## [What is expected]
Nothing in the listing below should be skipped, so transcribe it all exactly.

## [Stored data]
=== Section Start ===
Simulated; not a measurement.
{"formula": "Y6PtBi2", "space_group": "P-62m", "property": "electric field gradients and quadrupole couplings", "method": {"name": "r²SCAN+rVV10", "program": "our DFT code", "known_error": "In our tests on 74 crystals, none a known magnet or with a U, 83 quadrupole couplings lay typically 10% from the measured ones, but small ones can be far off, and in four salts with nearly degenerate d orbitals Fe's Mössbauer splittings were mostly 1.6 to 3 times too large."}, "notes": ["The gradients are for atoms at rest. Vzz is the tensor's principal value of largest size. A coupling is the size of eQVzz/h, for the isotope's tabulated quadrupole moment Q (Stone, IAEA, INDC(NDS)-0833, 2021, and for Bi arXiv:2503.19488). A site's number counts its element's sites in the structure's order. The gradients are calculated with harder PAW data than usual, which can change the gradients at elements other than Bi by about a tenth.", "Spin–orbit coupling is left out, which can move the gradients at and beside Pt and Bi. In our tests it moved some heavy elements' by next to nothing, and Bi's in Bi₂Se₃ by over half.", "The gradient at Pt is what is left of large parts that cancel. In our repeats of gradients over 0.3 × 10²¹ V/m² that passed our other checks, our DFT code's and VASP's sizes differed by over a quarter at 3 of 36 sites of Pd and 12 of 55 of Pt.", "The gradients are those of the magnetic state, whose order, uneven filling of the orbitals or slight distortion can give a site a gradient or an asymmetry that the structure's symmetry forbids. Where it makes a site's atoms differ, the largest is given. An NQR line leaves out the hyperfine field of that order, which would split it.", "The remaining notes are on the crystal's structure and ground state.", "r²SCAN+rVV10 can give a metal moments that are too large, or that the real one lacks, and can choose the wrong order."], "caution": "Some of these results are doubtful; see the notes after them.", "values": {"sites": {"Y1": {"Vzz_1e21_V_per_m2": -2.99, "asymmetry": 0.66}, "Y2": {"Vzz_1e21_V_per_m2": 4.23, "asymmetry": 0.9}, "Bi": {"Vzz_1e21_V_per_m2": -6.99, "asymmetry": 0.0, "Vzz_axis": "along c", "isotope": "209Bi", "quadrupole_coupling_size_MHz": 71.3, "highest_NQR_line_MHz": 11.9}}}, "structure": {"cell": {"a": 8.399, "c": 4.147}, "sites": [["Y", "3f", 0.3996, 0, 0], ["Y", "3g", 0.76, 0, 0.5], ["Pt", "1a", 0, 0, 0], ["Bi", "2d", "1/3", "2/3", 0.5]], "relaxed_in": "r²SCAN+rVV10", "starting_structure": "a calculated one from the Alexandria database"}, "ground_state": {"method": "r²SCAN+rVV10", "program": "our DFT code", "energy_above_hull_meV_per_atom": 9, "magnetic_order": "ferromagnetic"}, "notes_on_the_results": {"notes": ["By Löwdin's projections, Bi's p orbital along the axis of Vzz holds 1.31 electrons, and the two across it 1.30 each on average. These counts move charge from anions to cations, so they compare only between sites with like neighbours, and to about 0.03 electron. In our tests an imbalance of under 0.2 electron followed the gradient poorly.", "At Y1, Y2 and Pt, a coarser mesh of k-points may change the gradient by up to a quarter, or by 0.04 × 10²¹ V/m² where it is small.", "Where the asymmetry is near 1, Vzz's sign and axis say little."]}, "run_times": {"this_property": ["Our DFT code, r²SCAN+rVV10 single point with electric field gradients, 2 runs (9 atoms, spin-polarised, 800 eV cutoff): 4.2 min (960 k-points) and 5.4 min (2,000 k-points) on 16 vCPUs (AMD EPYC).", "Our DFT code, r²SCAN+rVV10 single point (9 atoms, 432 k-points, spin-polarised): 59 s on 16 vCPUs (AMD EPYC).", "Together these used 2.8 vCPU-hours."]}}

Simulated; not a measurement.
{"formula": "CaF2", "space_group": "Fm-3m", "property": "the optical frequencies, with the atoms that move in each", "method": {"name": "lattice dynamics at Γ, starting from the crystal as relaxed in HSE06", "program": "our DFT code", "run_in": "HSE06", "as_run": ["Our DFT code calculated the vibrations at Γ by perturbation theory in HSE06, for the relaxed crystal."], "in_general": "The harmonic frequencies at the zone centre of the primitive cell are calculated in the ground state's own method and magnetic order, for a metal or an insulator. They leave out the longitudinal shift, anharmonicity and the rest of the zone, so they can't show that a crystal is stable. Against 15 or more crystals' measurements, r²SCAN's and HSE06's highest frequency was typically 2 or 3% off, more if soft. Our DFT code gives the force constants, or VASP the forces on displaced atoms, from which our own scripts take them. The scripts impose the crystal's symmetry and the acoustic sum rule, and find the modes."}, "notes": ["Our DFT code calculated the vibrations at Γ by perturbation theory in HSE06, for the relaxed crystal."], "structure": {"cell": {"a": 5.468}, "sites": [["Ca", "4a", 0, 0, 0], ["F", "8c", 0.25, 0.25, 0.25]], "relaxed_in": "HSE06", "starting_structure": "a measured one from the Crystallography Open Database"}, "values": {"lowest_optical_vibration_at_Γ_in_cm⁻¹": 245, "highest_vibration_at_Γ_without_the_longitudinal_shift_in_cm⁻¹": 318}, "notes_on_the_results": {"notes": ["Optical vibrations at Γ in cm⁻¹, each with the element that has the largest share of its kinetic energy: 245 (×3, 51% F), 318 (×3, 100% F). In a polar crystal these are the transverse frequencies.", "Each element's frequency in cm⁻¹, if one of its atoms moved in every primitive cell, all in step, with the other atoms held, as a root mean square over sites and directions: Ca 171 and F 257. That leaves out the forces between an atom and its own copies, the nearest 3.9 Å away, so an atom that moved alone could be far faster. The root mean square of all the frequencies at Γ, with the three acoustic ones as zero, is 232 cm⁻¹."]}, "run_times": {"this_calculation": ["Our DFT code, HSE06 DFPT Γ-point phonons with their ground state (3 atoms, 6×6×6 k-mesh): 20 s on 16 vCPUs (AMD EPYC)."]}}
=== Section End ===
## [Output of the exercise]
Simulated; not a measurement.
{"formula": "Y6PtBi2", "space_group": "P-62m", "property": "electric field gradients and quadrupole couplings", "method": {"name": "r²SCAN+rVV10", "program": "our DFT code", "known_error": "In our tests on 74 crystals, none a known magnet or with a U, 83 quadrupole couplings lay typically 10% from the measured ones, but small ones can be far off, and in four salts with nearly degenerate d orbitals Fe's Mössbauer splittings were mostly 1.6 to 3 times too large."}, "notes": ["The gradients are for atoms at rest. Vzz is the tensor's principal value of largest size. A coupling is the size of eQVzz/h, for the isotope's tabulated quadrupole moment Q (Stone, IAEA, INDC(NDS)-0833, 2021, and for Bi arXiv:2503.19488). A site's number counts its element's sites in the structure's order. The gradients are calculated with harder PAW data than usual, which can change the gradients at elements other than Bi by about a tenth.", "Spin–orbit coupling is left out, which can move the gradients at and beside Pt and Bi. In our tests it moved some heavy elements' by next to nothing, and Bi's in Bi₂Se₃ by over half.", "The gradient at Pt is what is left of large parts that cancel. In our repeats of gradients over 0.3 × 10²¹ V/m² that passed our other checks, our DFT code's and VASP's sizes differed by over a quarter at 3 of 36 sites of Pd and 12 of 55 of Pt.", "The gradients are those of the magnetic state, whose order, uneven filling of the orbitals or slight distortion can give a site a gradient or an asymmetry that the structure's symmetry forbids. Where it makes a site's atoms differ, the largest is given. An NQR line leaves out the hyperfine field of that order, which would split it.", "The remaining notes are on the crystal's structure and ground state.", "r²SCAN+rVV10 can give a metal moments that are too large, or that the real one lacks, and can choose the wrong order."], "caution": "Some of these results are doubtful; see the notes after them.", "values": {"sites": {"Y1": {"Vzz_1e21_V_per_m2": -2.99, "asymmetry": 0.66}, "Y2": {"Vzz_1e21_V_per_m2": 4.23, "asymmetry": 0.9}, "Bi": {"Vzz_1e21_V_per_m2": -6.99, "asymmetry": 0.0, "Vzz_axis": "along c", "isotope": "209Bi", "quadrupole_coupling_size_MHz": 71.3, "highest_NQR_line_MHz": 11.9}}}, "structure": {"cell": {"a": 8.399, "c": 4.147}, "sites": [["Y", "3f", 0.3996, 0, 0], ["Y", "3g", 0.76, 0, 0.5], ["Pt", "1a", 0, 0, 0], ["Bi", "2d", "1/3", "2/3", 0.5]], "relaxed_in": "r²SCAN+rVV10", "starting_structure": "a calculated one from the Alexandria database"}, "ground_state": {"method": "r²SCAN+rVV10", "program": "our DFT code", "energy_above_hull_meV_per_atom": 9, "magnetic_order": "ferromagnetic"}, "notes_on_the_results": {"notes": ["By Löwdin's projections, Bi's p orbital along the axis of Vzz holds 1.31 electrons, and the two across it 1.30 each on average. These counts move charge from anions to cations, so they compare only between sites with like neighbours, and to about 0.03 electron. In our tests an imbalance of under 0.2 electron followed the gradient poorly.", "At Y1, Y2 and Pt, a coarser mesh of k-points may change the gradient by up to a quarter, or by 0.04 × 10²¹ V/m² where it is small.", "Where the asymmetry is near 1, Vzz's sign and axis say little."]}, "run_times": {"this_property": ["Our DFT code, r²SCAN+rVV10 single point with electric field gradients, 2 runs (9 atoms, spin-polarised, 800 eV cutoff): 4.2 min (960 k-points) and 5.4 min (2,000 k-points) on 16 vCPUs (AMD EPYC).", "Our DFT code, r²SCAN+rVV10 single point (9 atoms, 432 k-points, spin-polarised): 59 s on 16 vCPUs (AMD EPYC).", "Together these used 2.8 vCPU-hours."]}}

Simulated; not a measurement.
{"formula": "CaF2", "space_group": "Fm-3m", "property": "the optical frequencies, with the atoms that move in each", "method": {"name": "lattice dynamics at Γ, starting from the crystal as relaxed in HSE06", "program": "our DFT code", "run_in": "HSE06", "as_run": ["Our DFT code calculated the vibrations at Γ by perturbation theory in HSE06, for the relaxed crystal."], "in_general": "The harmonic frequencies at the zone centre of the primitive cell are calculated in the ground state's own method and magnetic order, for a metal or an insulator. They leave out the longitudinal shift, anharmonicity and the rest of the zone, so they can't show that a crystal is stable. Against 15 or more crystals' measurements, r²SCAN's and HSE06's highest frequency was typically 2 or 3% off, more if soft. Our DFT code gives the force constants, or VASP the forces on displaced atoms, from which our own scripts take them. The scripts impose the crystal's symmetry and the acoustic sum rule, and find the modes."}, "notes": ["Our DFT code calculated the vibrations at Γ by perturbation theory in HSE06, for the relaxed crystal."], "structure": {"cell": {"a": 5.468}, "sites": [["Ca", "4a", 0, 0, 0], ["F", "8c", 0.25, 0.25, 0.25]], "relaxed_in": "HSE06", "starting_structure": "a measured one from the Crystallography Open Database"}, "values": {"lowest_optical_vibration_at_Γ_in_cm⁻¹": 245, "highest_vibration_at_Γ_without_the_longitudinal_shift_in_cm⁻¹": 318}, "notes_on_the_results": {"notes": ["Optical vibrations at Γ in cm⁻¹, each with the element that has the largest share of its kinetic energy: 245 (×3, 51% F), 318 (×3, 100% F). In a polar crystal these are the transverse frequencies.", "Each element's frequency in cm⁻¹, if one of its atoms moved in every primitive cell, all in step, with the other atoms held, as a root mean square over sites and directions: Ca 171 and F 257. That leaves out the forces between an atom and its own copies, the nearest 3.9 Å away, so an atom that moved alone could be far faster. The root mean square of all the frequencies at Γ, with the three acoustic ones as zero, is 232 cm⁻¹."]}, "run_times": {"this_calculation": ["Our DFT code, HSE06 DFPT Γ-point phonons with their ground state (3 atoms, 6×6×6 k-mesh): 20 s on 16 vCPUs (AMD EPYC)."]}}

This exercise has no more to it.